Mark Llobrera
Want cover image

Want

Lynne Steger Strong

Genre
Fiction
Format
Hardcover
Started Reading
Dec 19, 2020
Finished Reading
Dec 20, 2020

Lots of similarities here to Lily King’s Writers & Lovers: the desperation, the fury, the sense of I should be more than this. Want also reads like a fiction sliced from the pages of Barbara Ehrenreich’s Fear of Falling or Anne Helen Petersen’s Can’t Even. The mental, physical, and financial precarity of its main character is a story of how middle-class privilege doesn’t replicate itself, which is Ehrenreich’s central premise in Fear of Falling.

The book felt oddly balanced at times, and for a relatively slim volume there’s a lot going on. The main character Elizabeth’s estrangement from her best friend is ostensibly the frame, but there’s almost more time spent on her fraught relationship with her parents, and on top of that is the drama that stems from Elizabeth’s tenuous relationship with her multiple jobs.

If Elizabeth sometimes reads as overly entitled, it’s because she was sold a dream that America no longer honors1. All that talent, all that education, and in exchange: a life spent scraping by from semester to semester of teaching, hoping nobody gets sick, and deciding how much abasement to endure with her parents in exhange for money and help. If that felt a little too close to my own life in parts, well, it’s reflective of so many folks in the rapidly-evaporated middle class2.

→ **Task item**:
According to the review of Want, from whom is the main character Elizabeth estranged?

→ **Supplied material**:
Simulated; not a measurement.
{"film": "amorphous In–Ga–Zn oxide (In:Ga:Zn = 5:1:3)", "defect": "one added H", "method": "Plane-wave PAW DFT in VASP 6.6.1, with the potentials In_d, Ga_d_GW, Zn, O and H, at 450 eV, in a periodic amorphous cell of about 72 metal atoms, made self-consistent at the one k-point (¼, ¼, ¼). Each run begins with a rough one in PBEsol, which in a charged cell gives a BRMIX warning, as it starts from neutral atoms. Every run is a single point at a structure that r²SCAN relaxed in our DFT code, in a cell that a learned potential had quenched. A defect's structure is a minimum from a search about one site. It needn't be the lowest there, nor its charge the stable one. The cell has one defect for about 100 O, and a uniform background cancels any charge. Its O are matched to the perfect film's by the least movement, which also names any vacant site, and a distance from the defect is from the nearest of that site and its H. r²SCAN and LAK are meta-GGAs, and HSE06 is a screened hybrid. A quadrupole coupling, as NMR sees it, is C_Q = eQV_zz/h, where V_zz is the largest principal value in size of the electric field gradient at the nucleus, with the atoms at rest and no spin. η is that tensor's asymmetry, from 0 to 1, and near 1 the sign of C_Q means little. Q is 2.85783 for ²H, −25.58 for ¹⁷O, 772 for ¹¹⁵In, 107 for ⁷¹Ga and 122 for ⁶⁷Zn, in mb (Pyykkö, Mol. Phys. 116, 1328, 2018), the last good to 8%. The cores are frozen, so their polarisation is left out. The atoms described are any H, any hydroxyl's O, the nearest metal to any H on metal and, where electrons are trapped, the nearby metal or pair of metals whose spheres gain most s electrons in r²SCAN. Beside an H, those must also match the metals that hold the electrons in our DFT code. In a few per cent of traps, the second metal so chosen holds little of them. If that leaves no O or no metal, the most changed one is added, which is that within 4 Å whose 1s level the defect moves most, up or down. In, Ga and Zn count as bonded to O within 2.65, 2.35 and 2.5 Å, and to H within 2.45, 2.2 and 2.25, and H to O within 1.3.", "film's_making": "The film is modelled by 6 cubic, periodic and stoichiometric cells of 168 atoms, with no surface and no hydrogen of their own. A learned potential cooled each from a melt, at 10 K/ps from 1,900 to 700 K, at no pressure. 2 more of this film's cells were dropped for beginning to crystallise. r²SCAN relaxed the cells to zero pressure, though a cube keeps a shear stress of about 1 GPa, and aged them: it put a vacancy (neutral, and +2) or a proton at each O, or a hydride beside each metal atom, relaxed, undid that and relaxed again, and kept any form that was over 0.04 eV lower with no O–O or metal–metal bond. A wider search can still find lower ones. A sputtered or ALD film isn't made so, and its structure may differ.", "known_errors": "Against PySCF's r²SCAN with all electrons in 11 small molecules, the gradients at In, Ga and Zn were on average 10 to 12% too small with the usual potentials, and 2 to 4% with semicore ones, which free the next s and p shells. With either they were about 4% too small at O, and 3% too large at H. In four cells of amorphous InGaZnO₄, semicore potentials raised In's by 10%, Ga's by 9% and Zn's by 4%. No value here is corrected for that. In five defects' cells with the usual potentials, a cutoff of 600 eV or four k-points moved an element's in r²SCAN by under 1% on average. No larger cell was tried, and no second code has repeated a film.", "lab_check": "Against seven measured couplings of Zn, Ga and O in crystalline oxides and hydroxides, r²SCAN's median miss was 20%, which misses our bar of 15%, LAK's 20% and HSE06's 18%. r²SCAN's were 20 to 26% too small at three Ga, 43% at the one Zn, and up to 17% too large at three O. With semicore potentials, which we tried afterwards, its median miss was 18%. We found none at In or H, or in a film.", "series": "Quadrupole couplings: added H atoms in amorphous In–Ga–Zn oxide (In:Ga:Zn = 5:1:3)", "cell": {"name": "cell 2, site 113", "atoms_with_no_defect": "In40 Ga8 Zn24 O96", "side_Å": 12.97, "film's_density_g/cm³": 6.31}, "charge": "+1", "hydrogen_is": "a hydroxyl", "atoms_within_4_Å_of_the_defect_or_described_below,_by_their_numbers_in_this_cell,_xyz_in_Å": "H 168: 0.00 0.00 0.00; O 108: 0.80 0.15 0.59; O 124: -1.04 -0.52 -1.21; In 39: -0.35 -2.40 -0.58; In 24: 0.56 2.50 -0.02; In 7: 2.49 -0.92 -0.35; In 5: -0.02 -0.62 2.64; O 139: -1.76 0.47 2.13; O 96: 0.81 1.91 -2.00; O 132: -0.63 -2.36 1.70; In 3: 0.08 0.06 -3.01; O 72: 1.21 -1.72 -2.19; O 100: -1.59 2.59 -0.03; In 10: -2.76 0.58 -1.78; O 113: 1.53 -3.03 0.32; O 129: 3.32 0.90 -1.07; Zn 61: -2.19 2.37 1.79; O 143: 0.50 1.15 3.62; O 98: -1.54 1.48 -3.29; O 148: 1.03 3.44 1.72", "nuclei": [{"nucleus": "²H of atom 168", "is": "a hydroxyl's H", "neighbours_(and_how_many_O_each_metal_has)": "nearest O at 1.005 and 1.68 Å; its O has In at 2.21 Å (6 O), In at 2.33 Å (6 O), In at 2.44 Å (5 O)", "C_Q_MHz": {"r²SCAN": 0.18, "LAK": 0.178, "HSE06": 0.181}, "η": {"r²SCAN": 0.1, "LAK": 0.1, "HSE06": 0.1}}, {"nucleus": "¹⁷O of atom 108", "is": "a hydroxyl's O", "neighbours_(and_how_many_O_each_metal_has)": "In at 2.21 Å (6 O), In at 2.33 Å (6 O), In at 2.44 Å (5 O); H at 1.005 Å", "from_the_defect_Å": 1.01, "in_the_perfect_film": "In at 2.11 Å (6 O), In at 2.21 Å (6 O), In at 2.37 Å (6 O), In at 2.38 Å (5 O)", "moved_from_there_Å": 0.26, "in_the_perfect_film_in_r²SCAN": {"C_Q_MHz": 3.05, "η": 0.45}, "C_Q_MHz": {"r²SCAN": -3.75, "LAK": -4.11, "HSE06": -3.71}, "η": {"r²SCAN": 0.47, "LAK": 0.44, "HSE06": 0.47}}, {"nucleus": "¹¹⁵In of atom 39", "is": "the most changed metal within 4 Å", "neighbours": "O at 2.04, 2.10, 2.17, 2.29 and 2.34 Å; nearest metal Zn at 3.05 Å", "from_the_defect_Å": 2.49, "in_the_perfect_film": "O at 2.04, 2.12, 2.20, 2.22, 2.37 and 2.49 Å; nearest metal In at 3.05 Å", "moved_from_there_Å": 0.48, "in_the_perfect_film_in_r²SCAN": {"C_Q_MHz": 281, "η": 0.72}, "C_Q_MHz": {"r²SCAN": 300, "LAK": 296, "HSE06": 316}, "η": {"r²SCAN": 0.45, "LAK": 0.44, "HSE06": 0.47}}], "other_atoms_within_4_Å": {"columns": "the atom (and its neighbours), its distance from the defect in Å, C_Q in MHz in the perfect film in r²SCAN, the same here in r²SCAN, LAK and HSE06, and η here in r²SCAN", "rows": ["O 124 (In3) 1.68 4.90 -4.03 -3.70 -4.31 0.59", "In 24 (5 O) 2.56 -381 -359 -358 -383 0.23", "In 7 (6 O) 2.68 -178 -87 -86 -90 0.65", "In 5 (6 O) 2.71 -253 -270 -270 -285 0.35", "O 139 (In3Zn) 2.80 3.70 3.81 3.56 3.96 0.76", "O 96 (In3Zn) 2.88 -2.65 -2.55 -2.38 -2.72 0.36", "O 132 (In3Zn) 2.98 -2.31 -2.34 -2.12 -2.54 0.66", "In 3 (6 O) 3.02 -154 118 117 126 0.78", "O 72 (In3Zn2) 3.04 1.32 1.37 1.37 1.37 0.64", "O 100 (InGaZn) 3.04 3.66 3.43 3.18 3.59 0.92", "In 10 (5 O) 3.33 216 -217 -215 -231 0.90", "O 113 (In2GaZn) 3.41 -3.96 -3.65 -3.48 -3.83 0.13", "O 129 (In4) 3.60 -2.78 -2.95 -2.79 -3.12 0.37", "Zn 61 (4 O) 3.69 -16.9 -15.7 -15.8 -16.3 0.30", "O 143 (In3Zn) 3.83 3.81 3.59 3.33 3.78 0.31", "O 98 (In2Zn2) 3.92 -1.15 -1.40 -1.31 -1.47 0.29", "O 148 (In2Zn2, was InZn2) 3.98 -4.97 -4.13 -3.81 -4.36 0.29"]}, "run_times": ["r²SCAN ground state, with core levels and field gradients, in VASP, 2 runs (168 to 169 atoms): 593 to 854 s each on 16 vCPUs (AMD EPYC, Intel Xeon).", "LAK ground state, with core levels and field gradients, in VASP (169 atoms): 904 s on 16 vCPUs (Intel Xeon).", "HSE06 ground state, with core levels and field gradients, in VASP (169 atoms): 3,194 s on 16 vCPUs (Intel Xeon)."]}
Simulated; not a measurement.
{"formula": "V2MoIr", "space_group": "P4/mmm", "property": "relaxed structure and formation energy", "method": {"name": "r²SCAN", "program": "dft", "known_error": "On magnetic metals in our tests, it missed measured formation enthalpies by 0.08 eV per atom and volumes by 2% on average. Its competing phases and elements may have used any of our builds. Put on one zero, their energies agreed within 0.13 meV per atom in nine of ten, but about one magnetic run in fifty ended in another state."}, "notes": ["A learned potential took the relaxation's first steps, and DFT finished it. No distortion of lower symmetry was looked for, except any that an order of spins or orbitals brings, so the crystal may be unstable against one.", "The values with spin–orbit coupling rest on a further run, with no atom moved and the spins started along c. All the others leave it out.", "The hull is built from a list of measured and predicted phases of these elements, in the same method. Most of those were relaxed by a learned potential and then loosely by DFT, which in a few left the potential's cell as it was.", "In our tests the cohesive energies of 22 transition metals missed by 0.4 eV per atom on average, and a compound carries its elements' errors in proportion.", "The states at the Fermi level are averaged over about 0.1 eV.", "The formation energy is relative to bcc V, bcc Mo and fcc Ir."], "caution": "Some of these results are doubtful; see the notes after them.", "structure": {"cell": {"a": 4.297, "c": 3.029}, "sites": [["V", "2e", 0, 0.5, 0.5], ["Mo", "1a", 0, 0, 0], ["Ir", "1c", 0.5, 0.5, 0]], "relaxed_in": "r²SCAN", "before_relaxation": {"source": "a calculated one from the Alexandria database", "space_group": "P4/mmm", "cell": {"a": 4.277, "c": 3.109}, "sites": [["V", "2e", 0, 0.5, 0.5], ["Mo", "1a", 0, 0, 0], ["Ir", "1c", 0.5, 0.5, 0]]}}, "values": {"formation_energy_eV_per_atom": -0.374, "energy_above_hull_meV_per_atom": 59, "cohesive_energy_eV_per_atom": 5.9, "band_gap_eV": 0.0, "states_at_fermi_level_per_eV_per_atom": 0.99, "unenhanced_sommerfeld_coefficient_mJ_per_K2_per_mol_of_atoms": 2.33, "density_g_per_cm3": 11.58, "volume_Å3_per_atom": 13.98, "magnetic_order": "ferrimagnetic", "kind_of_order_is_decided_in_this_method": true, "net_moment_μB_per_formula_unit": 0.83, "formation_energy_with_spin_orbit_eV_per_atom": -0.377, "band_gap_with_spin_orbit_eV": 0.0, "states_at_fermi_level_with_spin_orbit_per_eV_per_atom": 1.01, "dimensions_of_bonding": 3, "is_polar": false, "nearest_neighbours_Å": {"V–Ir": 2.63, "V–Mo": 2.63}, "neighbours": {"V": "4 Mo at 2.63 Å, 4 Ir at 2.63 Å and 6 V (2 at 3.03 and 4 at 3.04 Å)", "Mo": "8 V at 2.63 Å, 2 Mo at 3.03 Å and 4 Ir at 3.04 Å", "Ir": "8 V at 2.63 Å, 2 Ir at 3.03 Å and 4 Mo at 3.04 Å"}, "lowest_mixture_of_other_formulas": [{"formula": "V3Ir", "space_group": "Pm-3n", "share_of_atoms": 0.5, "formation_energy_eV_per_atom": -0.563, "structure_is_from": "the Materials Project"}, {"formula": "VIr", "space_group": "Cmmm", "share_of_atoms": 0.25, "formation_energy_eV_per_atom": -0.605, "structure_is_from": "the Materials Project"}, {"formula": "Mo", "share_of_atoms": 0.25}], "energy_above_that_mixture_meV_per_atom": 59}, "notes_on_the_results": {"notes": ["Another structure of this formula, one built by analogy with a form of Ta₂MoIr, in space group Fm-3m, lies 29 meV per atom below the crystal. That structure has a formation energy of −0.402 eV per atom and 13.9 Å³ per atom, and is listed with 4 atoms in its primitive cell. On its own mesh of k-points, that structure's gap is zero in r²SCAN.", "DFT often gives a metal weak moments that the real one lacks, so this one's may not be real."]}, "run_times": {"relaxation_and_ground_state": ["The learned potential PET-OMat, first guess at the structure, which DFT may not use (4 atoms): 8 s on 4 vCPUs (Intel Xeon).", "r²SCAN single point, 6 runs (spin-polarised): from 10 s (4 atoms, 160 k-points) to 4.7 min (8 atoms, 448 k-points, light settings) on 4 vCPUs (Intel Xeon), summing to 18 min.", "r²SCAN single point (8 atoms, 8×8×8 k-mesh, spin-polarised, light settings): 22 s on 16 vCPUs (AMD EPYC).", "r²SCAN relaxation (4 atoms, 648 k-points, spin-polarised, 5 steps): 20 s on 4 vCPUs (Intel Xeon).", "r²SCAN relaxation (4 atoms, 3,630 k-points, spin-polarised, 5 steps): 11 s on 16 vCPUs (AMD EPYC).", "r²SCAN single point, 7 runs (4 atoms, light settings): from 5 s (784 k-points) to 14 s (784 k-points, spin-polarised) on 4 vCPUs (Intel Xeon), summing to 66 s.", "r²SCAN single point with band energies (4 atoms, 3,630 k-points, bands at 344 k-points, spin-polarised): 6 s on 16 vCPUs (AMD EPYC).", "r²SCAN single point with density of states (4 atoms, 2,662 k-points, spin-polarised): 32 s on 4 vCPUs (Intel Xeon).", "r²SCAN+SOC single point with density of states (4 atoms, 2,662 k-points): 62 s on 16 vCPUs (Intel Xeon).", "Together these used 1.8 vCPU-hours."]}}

→ **Exercise solution**:
Her best friend.